This section lists the most frequent questions you ask us.
If you do not find the answer to your question, please contact us.
We also host workshops, debates and stands to promote our activities and free software culture. When the opportunity arises, we also organise our activites outside 42.
Finally, as a member of the CHATONS community, we host free services that respect your privacy.
42 students are from very different backgrounds and few students have heard about free software. We wanted to share this culture with our peers, not to "compete head-on" with the giants, but to bring a different, sometimes critical, perspective on the technologies that our peers are led to use in their future job.
42's staff also provides moral support and encourages us in our activities.
We also have memberships and support from outside people.
We do not receive any grants or any form of financial assistance from Xavier Niel or 42.
When you send a message on our contact form, you are not contacting Xavier Niel nor 42, but us, students members of 42l that has its own legal structure and independence.
We communicate on our own behalf, not on behalf of the school, and vice versa: a decision taken by the school is not taken by us.
The only document that binds us to the school is our certificate of accommodation, which allows us to set our headquarters at 42 in order to receive our mail there.
42 does not lend us servers. We have our own servers and only authorized members of our Administration Council have access to them.
That said, 42 lets us use its premises free of charge for our activities, including its amphitheatre for our conferences and its meeting rooms.
When it organises events, 42 often asks the student associations to suggest activities. For example, we hosted a privacy workshop for LaTechPourToutes event in February 2020, and we ran a booth during Born2Hack in 2019. This is a fantastic opportunity to increase our visibility and to raise awareness among different audiences.
Finally, we have a calendar in which we indicate our upcoming events, available on agenda.42l.fr.
If you are a 42 student, you can also be informed of our next events on the school intranet.
If you are a 42 student, you can join our Slack channel #42paris_club_42l.
You can also join our Matrix channels, on which we organize our events together (#general:42l.fr). If you do not have an account and you are a 42 student, you can create an account on our instance. Otherwise, we invite you to create an account on other instances.

## ASSIGNMENT
List every sentence in the 42l FAQ that begins with the words "If you", quoting each in full and in order.

## LISTED ENTRIES
| formula | space group | system | functional | remark | result | experiment |
|---|---|---|---|---|---|---|
| orthorhombic Pd₂Sn | Pnma, No. 62 | W_Sn defect, sublattice concentration 1/8 | r2SCAN | - | density of states within about 0.4 eV of the Fermi energy 0.459 states/eV per atom | - |
| orthorhombic Ta₅Ru₆Pt | Immm, No. 71 | (010) surface, 10.2 Å thin film | r2SCAN | - | calculated band gap Eg 0.00 eV | - |
| rhombohedral Cd₅ZnS₃Se₃ | R3, No. 146 | Sb_Se defect (site 3 of 3), sublattice concentration 1/12 | r2SCAN | - | a-axis lattice constant 7.240 Å; lattice parameter c 20.75 Å; avg. dopant–NN distance (4 neighbors) 2.731 Å; volume change per atom 0.821 % | - |
| orthorhombic In₅P₃Sb₂ | Imm2, No. 44 | - | r2SCAN | - | volume 29.2 Å^3/atom | - |
| hexagonal In₂AlAs₃ | P6₃mc, No. 186 | (101̄0) surface, 10.9 Å thin film | HSE06 | - | calculated band gap Eg 1.42 eV | - |
| MgYCo4 | F-43m | - | WC | - | density of states within about 0.4 eV of the Fermi energy 1.171 states/eV per atom; spin polarization near EF -61.11 %; largest on-site spin moment 1.333 μ_B | ordered moment 1 μB (for Co, spontaneous magnetization per Co atom) |
| hexagonal Ca₅Ir₃O₁₂ | P6̄2m, No. 189 | Sn_Ir defect, sublattice concentration 1/6 | HSE06 | - | ΔE_sub -2.72 eV | - |
| GaSF | - | Br_S defect in a sheet, sublattice concentration 1/12 | r2SCAN+D4 | doubtful | vacuum work function 2.97 eV | - |
| MgPb6S7 | C2/m | (001) surface, 9.1 Å film | HSEsol | - | calculated band gap Eg 1.84 eV | - |
| Pt2NiAg | - | (11-20) film, about 8 Å thick, with Au for the outermost Ag | HSE12 | doubtful | vacuum work function 4.62 eV | - |
| tetragonal TaNbMo₆ | P4/mmm, No. 123 | - | r2SCAN | - | a-axis lattice constant 4.501 Å; lattice parameter c 6.366 Å | - |
| trigonal Ca₆Sn₂O | P3̄m1, No. 164 | - | PBEsol | without LO-TO splitting | highest Γ-point phonon frequency 301 cm⁻¹ | - |
| Sc4Ir7Ge6 | Im-3m | Ag substituting for Ir (6-fold site), 7.14% Ag | OFR2 | - | density of states within about 0.4 eV of the Fermi energy 0.398 states/eV per atom | - |
| PtPb2 | I4/mcm | (100) surface, 10.5 Å film | AM05 | - | surface energy 0.56 J/m2 | - |
| tetragonal Co₂HfSi₂ | I4/mmm, No. 139 | Zn_Co defect, sublattice concentration 1/10 | HSE06 | - | density of states within about 0.4 eV of the Fermi energy 0.316 states/eV per atom | - |
| tetragonal Fe₄Ir | I4/m, No. 87 | (110) surface, 13.7 Å thin film | TM | - | calculated band gap Eg 0.00 eV | - |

## EXERCISE OUTPUT
- If you do not find the answer to your question, please contact us.
- If you are a 42 student, you can also be informed of our next events on the school intranet.
- If you are a 42 student, you can join our Slack channel #42paris_club_42l.
- If you do not have an account and you are a 42 student, you can create an account on our instance.